Tour planning procedure
The Tour planning procedure links the demand, i.e. the generated trip requests, with the supply, i.e. the vehicle fleet and the pickup and dropoff points.
The dispatcher does not know the trip requests until the moment they arise and tries to serve them with the existing vehicles. The selection of the vehicles depends on the spatial proximity, the boundary conditions of the passengers already in the vehicles and the detours to be expected.
The pick-up and drop-off points of the trip requests are determined by the dispatcher. The candidates for these locations are defined by the set maximum number and the maximum PuT Walk access time from the start or end point to the pick-up or drop-off point. Increasing these parameters increases flexibility in dispatching. The selection of suitable drop-off and pick-up point pairs is controlled by a cost function. The coefficients of this cost function weight the requirements for efficient operation of the fleet ( = shorter additional travel time) and service comfort for passengers ( = shorter access and egress routes).

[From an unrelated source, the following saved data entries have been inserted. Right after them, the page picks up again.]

Calculated properties

* rhombohedral Rb₂AuBr (space group R3m): DFT (PBEsol) hole eff. mass (directional harmonic avg.) 3.182 m₀, G_VRH 5.24 GPa, modulus of elasticity (Hill average) 13.78 GPa, elastic constant C11 16.45 GPa, elastic constant C12 9.39 GPa
* PbGe2Si3N8 (space group R-3m): GLLB-SC hole eff. mass (directional harmonic avg.) 1.042 m₀
* Al2B4As3PSb2 (space group Cm): DFT (r2SCAN) hole eff. mass (directional harmonic avg.) 0.251 m₀, max. Γ phonon freq. (computed cell) 666.3 cm^-1, mixing enthalpy with respect to P3m1 AlB₂P₂Sb and P3m1 AlB₂As₂Sb -22.15 meV/atom
* tetragonal BaAg₂F₈ (space group I422): MS0 (remark: doubtful) hole eff. mass (directional harmonic avg.) 3.420 m₀
* cubic RbBaHgBi (space group F4̄3m): WC hole eff. mass (directional harmonic avg.) 0.373 m₀
* orthorhombic BaCa₂F₆ (space group Immm): DFT (PBEsol) (remark: doubtful) hole eff. mass (directional harmonic avg.) 3.275 m₀
* Fr2RbBiH5F (space group I4mm): N12 hole eff. mass (directional harmonic avg.) 1.617 m₀
* trigonal Pb₂SrS₃ (space group P3̄m1): DFT-LDA hole eff. mass (directional harmonic avg.) 0.243 m₀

Computed values

Q: What does HSE give for Sc3GaSe4Te2 (C2) (remark: doubtful: it includes the strain energy of another functional's geometry)?
A: The ΔE_mix vs. Immm Sc2Se2Te and Immm Ga2Se2Te is 43.05 meV per atom.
Simulation summary

| crystal | space group | theory | m$_{net}$ per magnetic atom (spins free to rotate) [μ_B] |
|---|---|---|---|
| Mg$_2$Fe$_2$SnRu$_2$O$_{12}$ | C2/m, no. 12 | DFT (r2SCAN) | 0.00 |
| Cu3InO6 | Cmmm | r²SCAN+U | 0.00 |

The dispatcher is based on the routing-enabled network of the transport model, i.e. on the opened links and turns of its PrT reference transport system.
Vehicles that do not receive new orders after submitting a trip request return to holding areas after an adjustable time. During the relocation and at the holding area, the vehicle is available to serve trip requests. The selection of the holding area influences the future availability of the vehicle due to its location.
The choice of the holding area is determined, among other things, by the distance to the respective location of the vehicle. However, it is a cost function that also takes into account the component of the potential of the holding area. The potential is determined by the occupancy of the holding area, the vehicles in its vicinity, and the attraction. This attraction can either be statically predetermined by the weight of the holding areas or is derived by proportionately accounting for future trip requests from the area surrounding the holding areas. The reason for considering future trip requests is that providers have a demand forecast that will direct vehicles to subsequent peak demand points. The quality of the demand forecast can be simulated by the proportion of future trip requests taken into account.
Tour planning results
The tour plan calculated is aggregated in various ways and adopted into the transport model.
The paths of the passengers are saved as PuT paths. Each path contains three path legs: one arrival path, one departure path and the path leg calculated that was covered using the responsive transport system. This path leg represents both the possible detour as well as the wait time for dropping off or picking up other passengers. From the total of these paths, skims are derived, analogous to conventional PuT.
For adjacent zones, the random distribution of trip requests at the node level can result in trip requests receiving the same pickup as well as dropoff point. These special cases are then represented by a public transport path composed only of walk links. The passengers with this trip request reach their destination this way. The tour planning of the fleet, however, remains unaffected by such pure walk links.
Due to the stochastic disaggregation of the trip requests, skims should only be used after multiple calculations of tour planning, taking into account various seed random numbers for trip request generation.
In addition, the trips of each vehicle are saved to a specified path set. They are used as a basis for estimating the operating expenses. PrT paths are created gradually by servicing pickup and dropoff points. The paths between these nodes are determined via a shortest path search. The resulting volume can be saved as a link attribute.
The individual pickup or dropoff points of a tour can be linked to a zone, just as for trip request generation via shortest path search. This allows you to create a PrT demand matrix that consists of individual legs of the tour. The subsequent assignment of such a matrix to an existing network creates a more realistic picture of the network volume generated through demand responsive transport.